TEXT SHOWN:

Examples and an embodiment of the present invention will now be explained with reference to the accompanying drawings.

(Example 1)

FIG.10A illustrates a configuration of speech coding apparatus 1000A according to an example. FIG.10B illustrates a configuration of speech decoding apparatus 1000B according to another example.
In the present example, a pulse vector coding perceptually weights each spectral coefficient.
In speech coding apparatus 1000A (FIG.10A), time-frequency transforming section 1001 transforms time domain signal S(n) into frequency domain signal S(f) (spectral coefficients), using time-frequency transformation such as discrete Fourier transform (DFT) or modified discrete cosine transform (MDCT).
Psychoacoustic model analyzing section 1002 determines a masking curve by performing a psychoacoustic model analysis on frequency domain signal S(f).

REQUIREMENT 1:
According to the speech coding text, what does psychoacoustic model analyzing section 1002 determine?
REQUIREMENT 2:
List every apparatus and section that the speech coding text identifies with a reference number, giving each one's name and number.

DATA SHOWN:
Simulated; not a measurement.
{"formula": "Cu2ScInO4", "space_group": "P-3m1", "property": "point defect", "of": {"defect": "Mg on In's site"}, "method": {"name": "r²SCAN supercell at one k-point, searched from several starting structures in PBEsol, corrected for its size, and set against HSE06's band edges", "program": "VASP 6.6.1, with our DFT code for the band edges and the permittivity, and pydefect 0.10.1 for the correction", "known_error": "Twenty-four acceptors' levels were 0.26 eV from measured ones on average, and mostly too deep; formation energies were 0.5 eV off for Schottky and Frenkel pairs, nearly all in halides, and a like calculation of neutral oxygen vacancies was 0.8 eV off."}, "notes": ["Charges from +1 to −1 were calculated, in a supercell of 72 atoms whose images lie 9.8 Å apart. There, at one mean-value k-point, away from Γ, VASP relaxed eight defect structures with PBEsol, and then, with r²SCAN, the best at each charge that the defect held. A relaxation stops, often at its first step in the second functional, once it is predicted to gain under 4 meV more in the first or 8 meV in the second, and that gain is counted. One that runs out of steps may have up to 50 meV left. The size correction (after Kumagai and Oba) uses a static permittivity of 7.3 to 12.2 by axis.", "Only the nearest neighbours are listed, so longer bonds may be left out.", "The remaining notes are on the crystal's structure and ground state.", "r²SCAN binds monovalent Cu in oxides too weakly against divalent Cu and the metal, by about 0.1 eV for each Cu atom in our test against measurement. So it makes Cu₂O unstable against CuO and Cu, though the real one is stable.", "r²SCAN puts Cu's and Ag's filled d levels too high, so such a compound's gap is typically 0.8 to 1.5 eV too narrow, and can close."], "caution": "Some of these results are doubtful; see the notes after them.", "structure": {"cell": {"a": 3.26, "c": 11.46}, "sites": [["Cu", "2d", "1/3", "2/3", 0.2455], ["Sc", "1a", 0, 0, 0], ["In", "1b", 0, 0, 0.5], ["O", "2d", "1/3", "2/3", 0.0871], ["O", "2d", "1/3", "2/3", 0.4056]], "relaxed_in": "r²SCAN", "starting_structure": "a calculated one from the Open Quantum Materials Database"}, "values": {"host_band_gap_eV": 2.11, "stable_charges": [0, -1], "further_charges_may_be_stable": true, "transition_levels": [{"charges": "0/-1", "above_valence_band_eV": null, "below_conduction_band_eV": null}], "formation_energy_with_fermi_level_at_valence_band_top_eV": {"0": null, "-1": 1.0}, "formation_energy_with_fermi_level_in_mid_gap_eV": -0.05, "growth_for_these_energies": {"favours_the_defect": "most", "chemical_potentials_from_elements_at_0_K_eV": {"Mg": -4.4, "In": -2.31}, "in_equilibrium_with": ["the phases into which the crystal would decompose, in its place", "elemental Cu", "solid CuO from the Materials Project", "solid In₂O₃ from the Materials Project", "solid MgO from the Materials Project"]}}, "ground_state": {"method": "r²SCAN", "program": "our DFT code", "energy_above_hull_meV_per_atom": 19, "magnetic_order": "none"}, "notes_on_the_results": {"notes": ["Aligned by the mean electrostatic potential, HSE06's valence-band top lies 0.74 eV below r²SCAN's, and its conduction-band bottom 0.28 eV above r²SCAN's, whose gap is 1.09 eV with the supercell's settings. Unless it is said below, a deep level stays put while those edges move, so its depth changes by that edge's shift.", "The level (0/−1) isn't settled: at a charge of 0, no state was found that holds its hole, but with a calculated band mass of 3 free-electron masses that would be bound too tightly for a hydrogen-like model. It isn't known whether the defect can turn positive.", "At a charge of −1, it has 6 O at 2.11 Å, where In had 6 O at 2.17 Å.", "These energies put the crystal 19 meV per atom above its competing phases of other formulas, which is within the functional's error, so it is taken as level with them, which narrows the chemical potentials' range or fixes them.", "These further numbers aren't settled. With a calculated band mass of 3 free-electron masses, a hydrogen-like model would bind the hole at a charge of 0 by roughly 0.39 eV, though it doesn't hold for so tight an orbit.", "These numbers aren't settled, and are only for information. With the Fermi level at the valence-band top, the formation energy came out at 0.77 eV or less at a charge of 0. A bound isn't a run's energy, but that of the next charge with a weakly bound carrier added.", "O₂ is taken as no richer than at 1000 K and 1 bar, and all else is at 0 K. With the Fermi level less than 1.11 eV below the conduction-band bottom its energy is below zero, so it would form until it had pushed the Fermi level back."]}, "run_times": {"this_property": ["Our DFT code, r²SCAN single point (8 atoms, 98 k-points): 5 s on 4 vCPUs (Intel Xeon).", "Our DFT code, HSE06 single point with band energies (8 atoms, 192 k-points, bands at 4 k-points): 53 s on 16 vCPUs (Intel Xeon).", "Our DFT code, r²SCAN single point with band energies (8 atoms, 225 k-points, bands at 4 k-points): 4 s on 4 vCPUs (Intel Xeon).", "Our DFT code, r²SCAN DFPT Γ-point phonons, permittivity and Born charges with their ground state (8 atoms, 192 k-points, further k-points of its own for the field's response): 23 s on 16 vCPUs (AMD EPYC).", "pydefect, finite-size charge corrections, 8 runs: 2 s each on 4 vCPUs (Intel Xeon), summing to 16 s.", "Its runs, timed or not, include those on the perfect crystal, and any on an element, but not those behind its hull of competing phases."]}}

TASK RESULT 1:
A masking curve.

TASK RESULT 2:
Speech coding apparatus 1000A, speech decoding apparatus 1000B, time-frequency transforming section 1001, and psychoacoustic model analyzing section 1002.